Use the code review notice about link time optimization to answer these questions.
1. What prefix must all linker arguments have?
2. What are object files collected into, given that partial linking is not supported?
3. By roughly what percentage does the stage size decrease for the Thinkpad T500?

# Passage provided
◇ ◇ ◇ ◇ ◇
Jacob Garber has uploaded this change for review.

View Change

[TEST] Add support for link time optimization

- Code generation is not done until after linking, so the
compiler must be invoked at all linking stages instead of the linker. As
a consequence all linker arguments must be prefixed with -Wl.
- Partial linking is not supported. Instead, object files are collected
into thin archives that are linked instead.
- The dead_code() macro causes linking errors, since dead functions
aren't optimized out until after linking has begun. This macro could be
replaced with the preprocessor if necessary, or just disabled for LTO
builds.
- Wrapping libgcc functions causes a symbol mismatch when using LTO.
Wrapping these functions was originally done to support alternate
regparam values, though AFAICT this isn't used anywhere.

Using LTO leads to a ~10% decrease in stage size for QEMU and ~18% for
the Thinkpad T500, and both targets boot successfully.

Change-Id: I48c31ea8b1b57276125cffdac44c7c16642547ac
Signed-off-by: Jacob Garber <jgarber1@ualberta.ca>
---
M Makefile.inc
M src/Kconfig
M src/arch/x86/Makefile.inc
M src/cpu/x86/smm/Makefile.inc
M src/include/assert.h
M src/lib/Makefile.inc
M src/lib/gcc.c
M toolchain.inc
M util/xcompile/xcompile
9 files changed, 42 insertions(+), 24 deletions(-)
◇ ◇ ◇ ◇ ◇
# Information

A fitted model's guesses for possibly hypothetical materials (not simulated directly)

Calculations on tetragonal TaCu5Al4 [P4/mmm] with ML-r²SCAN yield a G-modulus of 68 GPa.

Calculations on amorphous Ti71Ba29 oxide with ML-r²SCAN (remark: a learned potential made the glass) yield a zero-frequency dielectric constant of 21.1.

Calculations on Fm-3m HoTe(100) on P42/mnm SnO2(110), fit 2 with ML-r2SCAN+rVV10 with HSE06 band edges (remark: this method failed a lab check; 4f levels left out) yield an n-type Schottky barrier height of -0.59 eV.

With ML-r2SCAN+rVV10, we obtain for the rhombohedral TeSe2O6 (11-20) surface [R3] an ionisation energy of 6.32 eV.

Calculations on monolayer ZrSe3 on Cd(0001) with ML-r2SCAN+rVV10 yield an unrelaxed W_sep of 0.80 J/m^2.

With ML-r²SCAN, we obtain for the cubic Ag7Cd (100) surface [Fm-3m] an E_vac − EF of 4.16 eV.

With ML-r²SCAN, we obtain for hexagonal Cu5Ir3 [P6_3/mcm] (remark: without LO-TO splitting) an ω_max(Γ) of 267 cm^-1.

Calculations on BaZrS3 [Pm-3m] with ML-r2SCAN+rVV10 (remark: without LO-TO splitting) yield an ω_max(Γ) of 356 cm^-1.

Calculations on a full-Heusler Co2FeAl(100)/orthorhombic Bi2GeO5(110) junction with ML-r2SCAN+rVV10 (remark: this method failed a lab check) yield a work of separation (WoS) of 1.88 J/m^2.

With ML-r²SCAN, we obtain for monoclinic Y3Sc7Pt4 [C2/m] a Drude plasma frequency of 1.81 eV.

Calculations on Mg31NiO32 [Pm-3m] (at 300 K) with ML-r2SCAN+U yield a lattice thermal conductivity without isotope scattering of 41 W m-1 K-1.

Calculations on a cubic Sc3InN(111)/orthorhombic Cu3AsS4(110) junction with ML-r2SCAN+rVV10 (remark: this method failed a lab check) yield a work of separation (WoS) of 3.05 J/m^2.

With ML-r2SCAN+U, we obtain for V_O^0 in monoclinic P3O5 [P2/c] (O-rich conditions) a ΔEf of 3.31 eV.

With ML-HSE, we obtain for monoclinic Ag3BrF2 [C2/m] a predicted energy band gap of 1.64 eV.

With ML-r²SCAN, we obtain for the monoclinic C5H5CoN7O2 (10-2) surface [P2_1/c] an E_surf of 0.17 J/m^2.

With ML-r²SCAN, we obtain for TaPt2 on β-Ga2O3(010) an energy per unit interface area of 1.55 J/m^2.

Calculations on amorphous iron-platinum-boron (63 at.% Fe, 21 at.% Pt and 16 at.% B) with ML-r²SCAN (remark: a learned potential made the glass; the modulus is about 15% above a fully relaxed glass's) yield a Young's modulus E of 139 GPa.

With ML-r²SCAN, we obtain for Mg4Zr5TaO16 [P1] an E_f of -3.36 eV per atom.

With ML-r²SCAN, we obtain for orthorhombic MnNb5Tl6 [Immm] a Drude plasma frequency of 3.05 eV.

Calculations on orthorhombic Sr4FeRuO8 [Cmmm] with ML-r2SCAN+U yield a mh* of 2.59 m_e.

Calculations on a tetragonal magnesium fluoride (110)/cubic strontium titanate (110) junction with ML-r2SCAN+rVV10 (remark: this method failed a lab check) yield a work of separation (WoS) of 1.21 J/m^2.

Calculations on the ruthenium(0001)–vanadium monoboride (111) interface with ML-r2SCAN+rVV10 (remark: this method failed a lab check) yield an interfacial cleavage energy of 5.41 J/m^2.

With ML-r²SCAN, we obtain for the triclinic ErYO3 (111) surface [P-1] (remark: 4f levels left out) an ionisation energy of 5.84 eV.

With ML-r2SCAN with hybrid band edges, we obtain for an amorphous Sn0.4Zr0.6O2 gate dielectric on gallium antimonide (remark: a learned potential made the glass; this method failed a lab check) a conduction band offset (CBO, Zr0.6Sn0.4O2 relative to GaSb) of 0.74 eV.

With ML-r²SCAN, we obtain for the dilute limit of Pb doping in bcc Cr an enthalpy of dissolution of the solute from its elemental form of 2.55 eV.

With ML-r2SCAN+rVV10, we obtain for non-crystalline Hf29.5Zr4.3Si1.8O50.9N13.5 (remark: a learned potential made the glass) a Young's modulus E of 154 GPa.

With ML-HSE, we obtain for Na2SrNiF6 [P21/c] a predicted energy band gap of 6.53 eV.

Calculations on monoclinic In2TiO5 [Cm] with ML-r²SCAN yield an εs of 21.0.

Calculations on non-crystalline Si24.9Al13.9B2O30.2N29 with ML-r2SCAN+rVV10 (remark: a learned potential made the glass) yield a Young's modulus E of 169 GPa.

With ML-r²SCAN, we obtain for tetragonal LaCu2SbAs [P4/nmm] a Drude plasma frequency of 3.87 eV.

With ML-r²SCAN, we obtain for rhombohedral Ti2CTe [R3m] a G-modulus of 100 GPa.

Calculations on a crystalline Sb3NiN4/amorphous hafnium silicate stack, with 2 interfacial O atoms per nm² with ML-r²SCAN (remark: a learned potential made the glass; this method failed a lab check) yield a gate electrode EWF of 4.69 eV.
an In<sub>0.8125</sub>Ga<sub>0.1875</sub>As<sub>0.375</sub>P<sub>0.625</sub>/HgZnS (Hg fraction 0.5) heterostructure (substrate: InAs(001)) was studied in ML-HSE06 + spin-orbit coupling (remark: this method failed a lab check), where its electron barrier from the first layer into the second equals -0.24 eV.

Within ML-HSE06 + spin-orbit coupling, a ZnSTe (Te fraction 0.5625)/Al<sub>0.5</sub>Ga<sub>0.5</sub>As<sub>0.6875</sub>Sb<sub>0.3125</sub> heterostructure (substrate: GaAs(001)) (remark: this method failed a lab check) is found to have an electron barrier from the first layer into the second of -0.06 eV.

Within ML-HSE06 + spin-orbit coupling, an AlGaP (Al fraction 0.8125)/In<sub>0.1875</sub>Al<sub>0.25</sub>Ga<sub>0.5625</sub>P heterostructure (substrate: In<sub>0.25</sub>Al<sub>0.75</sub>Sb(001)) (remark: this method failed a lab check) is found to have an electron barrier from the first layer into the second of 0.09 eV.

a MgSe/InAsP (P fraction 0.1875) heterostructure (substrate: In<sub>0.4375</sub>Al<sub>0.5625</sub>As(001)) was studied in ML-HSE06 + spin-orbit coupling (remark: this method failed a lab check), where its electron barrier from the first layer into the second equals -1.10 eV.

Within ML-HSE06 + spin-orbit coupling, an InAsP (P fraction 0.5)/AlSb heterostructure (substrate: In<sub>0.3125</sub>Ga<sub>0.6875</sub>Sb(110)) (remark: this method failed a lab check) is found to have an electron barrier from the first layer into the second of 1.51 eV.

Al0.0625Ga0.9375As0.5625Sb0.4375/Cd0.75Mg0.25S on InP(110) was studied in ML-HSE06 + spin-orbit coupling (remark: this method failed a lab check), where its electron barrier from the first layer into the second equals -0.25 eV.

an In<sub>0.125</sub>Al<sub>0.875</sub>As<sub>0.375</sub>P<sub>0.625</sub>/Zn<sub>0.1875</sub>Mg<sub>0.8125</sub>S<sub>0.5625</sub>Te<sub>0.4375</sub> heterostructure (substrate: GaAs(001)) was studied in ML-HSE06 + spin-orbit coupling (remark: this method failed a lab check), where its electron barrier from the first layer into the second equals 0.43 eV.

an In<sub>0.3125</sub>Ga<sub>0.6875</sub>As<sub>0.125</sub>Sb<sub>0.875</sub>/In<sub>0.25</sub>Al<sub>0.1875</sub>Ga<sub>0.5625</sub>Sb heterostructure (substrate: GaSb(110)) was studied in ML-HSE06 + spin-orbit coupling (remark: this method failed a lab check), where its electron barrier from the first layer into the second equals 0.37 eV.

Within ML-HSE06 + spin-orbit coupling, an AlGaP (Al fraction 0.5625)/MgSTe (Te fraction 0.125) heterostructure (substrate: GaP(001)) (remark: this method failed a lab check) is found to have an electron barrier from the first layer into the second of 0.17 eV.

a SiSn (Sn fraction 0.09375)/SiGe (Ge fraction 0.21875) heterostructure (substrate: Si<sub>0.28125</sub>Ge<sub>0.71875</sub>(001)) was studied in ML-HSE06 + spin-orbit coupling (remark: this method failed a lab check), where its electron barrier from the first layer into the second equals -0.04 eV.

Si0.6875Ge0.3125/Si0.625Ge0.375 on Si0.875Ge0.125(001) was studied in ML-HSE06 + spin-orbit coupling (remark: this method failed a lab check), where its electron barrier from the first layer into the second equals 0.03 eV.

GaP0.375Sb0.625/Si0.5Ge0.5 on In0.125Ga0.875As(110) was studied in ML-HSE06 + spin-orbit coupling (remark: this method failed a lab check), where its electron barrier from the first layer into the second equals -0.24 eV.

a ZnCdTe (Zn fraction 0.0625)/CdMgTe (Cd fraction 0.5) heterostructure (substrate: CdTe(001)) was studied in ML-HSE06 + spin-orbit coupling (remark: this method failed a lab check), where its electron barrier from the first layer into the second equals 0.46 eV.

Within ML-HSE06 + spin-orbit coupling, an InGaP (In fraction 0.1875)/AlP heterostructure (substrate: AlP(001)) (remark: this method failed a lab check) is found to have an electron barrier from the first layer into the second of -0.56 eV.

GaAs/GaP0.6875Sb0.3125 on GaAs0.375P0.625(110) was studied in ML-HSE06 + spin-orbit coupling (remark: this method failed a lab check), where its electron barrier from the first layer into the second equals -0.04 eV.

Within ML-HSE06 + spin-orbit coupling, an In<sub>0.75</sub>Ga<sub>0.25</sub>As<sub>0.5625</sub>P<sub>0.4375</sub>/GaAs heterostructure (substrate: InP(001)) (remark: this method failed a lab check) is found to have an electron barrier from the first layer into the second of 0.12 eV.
◇ ◇ ◇ ◇ ◇
# Response area
1. All linker arguments must be prefixed with -Wl.
2. They are collected into thin archives.
3. The stage size decreases by roughly 18%.